“You will not find theology consigning infants to lakes of unquenchable fire long after women have had a chance to grasp, master, and wield its dogmas. You will not find science annihilating personality from the government of the Universe and making God an ungovernable, unintelligible, blind, often destructive physical force; you will not find jurisprudence formulating as an axiom of the absurdity that man and wife are one, and that one the man—that the married woman may not hold or bequeath her own property to save as subject to her husband’s direction; you will not find political economists declaring that the only possible adjustment between laborers and capitalists is that of selfishness and rapacity— that each must get all he can and keep all that he gets, while the world cries laissez faire and the lawyers explain, ‘it is the beautiful working of the law of supply and demand’; in fine, you will not find the law of love shut out from the affairs of men after the feminine half of the world’s truth is completed.”—(Anna Julia Cooper, A Voice from the South, p. 57-58)

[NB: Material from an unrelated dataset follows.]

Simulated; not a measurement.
{"formula": "La2IrBr", "space_group": "R-3m", "property": "Mössbauer parameters", "of": {"nucleus": "193Ir"}, "method": {"name": "r²SCAN+rVV10", "program": "our DFT code", "known_error": "In our tests its isomer shifts missed 7 measured ones by 0.12 mm/s on average, of a range of 2.5, but none was in an alloy."}, "notes": ["The parameters are for atoms at rest. They are calculated with harder PAW data than usual. Velocities are for the γ ray of 73 keV. The splitting has the sign of eQVzz, for the ground level's tabulated quadrupole moment Q of +751 mb (Stone, IAEA, INDC(NDS)-0833, 2021).", "The isomer shift is against Ir metal, from the density at the nucleus by a straight line that is fitted to the measured shifts of 7 sites. So few sites make the known error itself unsure, and five of them are complex ions, which we calculated in salts of our own choice. We have compared this nucleus's splitting with measurement in only one oxide, where they agreed.", "Spin–orbit coupling is left out, which can move the gradients at and beside Ir. In our tests it moved some heavy elements' by next to nothing, and Bi's in Bi₂Se₃ by over half.", "In our repeats, our DFT code's and VASP's largest splittings of this nucleus differed by over a quarter in 8 of 34 crystals."], "values": {"sites": {"Ir": {"isomer_shift_mm_per_s": 3.75}}}, "structure": {"cell": {"a": 4.172, "c": 23.392}, "sites": [["La", "6c", 0, 0, 0.2674], ["Ir", "3a", 0, 0, 0], ["Br", "3b", 0, 0, 0.5]], "relaxed_in": "r²SCAN+rVV10", "starting_structure": "a calculated one from the Alexandria database"}, "ground_state": {"method": "r²SCAN+rVV10", "program": "our DFT code", "energy_above_hull_meV_per_atom": 0, "magnetic_order": "none"}, "notes_on_the_results": {"notes": ["By Löwdin's projections, Ir's d orbitals hold 8.11 electrons, and dxy + dx²−y² − (dxz + dyz)/2 − dz² is −0.01, with z along the axis of Vzz. These counts move charge from anions to cations, so they compare only between sites with like neighbours, and to about 0.03 electron. A positive imbalance makes Vzz more positive, but uneven p orbitals, which aren't counted, often outweigh it."]}, "run_times": {"this_property": ["Our DFT code, r²SCAN+rVV10 single point with electric field gradients, 2 runs (4 atoms, 800 eV cutoff): 36 s (4,000 k-points) and 1.7 min (10,584 k-points) on 16 vCPUs (Intel Xeon).", "Our DFT code, r²SCAN+rVV10 single point (4 atoms, 2,048 k-points): 32 s on 4 vCPUs (Intel Xeon).", "Together these used 39 vCPU-minutes."]}}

Whew! As you may know I’ve been reading through Rev. Dr. Karen Baker-Fletcher’s A Singing Something: Womanist Reflections on Anna Julia Cooper. The above quote, written in 1892, is included in the chapter on womanhood. And it got me thinking how different Christian theology could be. Imagine if the early creeds of the faith were inspired not by men like Athanasius, Cyril, or Augustine, but by their mothers and sisters. Or if we only knew the names Luther, Calvin, and Wesley because they proceed Margarethe, Jeanne, and Susanna.
I don’t really have any commentary on Dr. Cooper’s words, since I think they speak for themselves. I just lament that the Christian tradition didn’t have the foresight to give women the “chance to grasp, master, and wield its dogmas.” If they did, as Jesus seemed to, maybe we wouldn’t have inherited the retributive god of Augustine and Calvin1 who “[consigns] infants to lakes of unquenchable fire,” or a god of all of their (and our own) sexism, or the American evangelical god of “laissez faire” (or “trickle down”) economics. Perhaps it’s not worth contemplating the “what ifs.” But maybe contemplating the “what ifs” help prompt our imaginations. Perhaps imagining what it might be like if our creeds, doctrines, and theologies were inspired, formulated, and crafted by the “feminine half of the world” can encourage us to make that a reality now. Their words are already out there, ready to inspire. Better late than never?
I understand this is a caricature :)
I couldn't like it because I'm not a feminist, but I always enjoy your posts.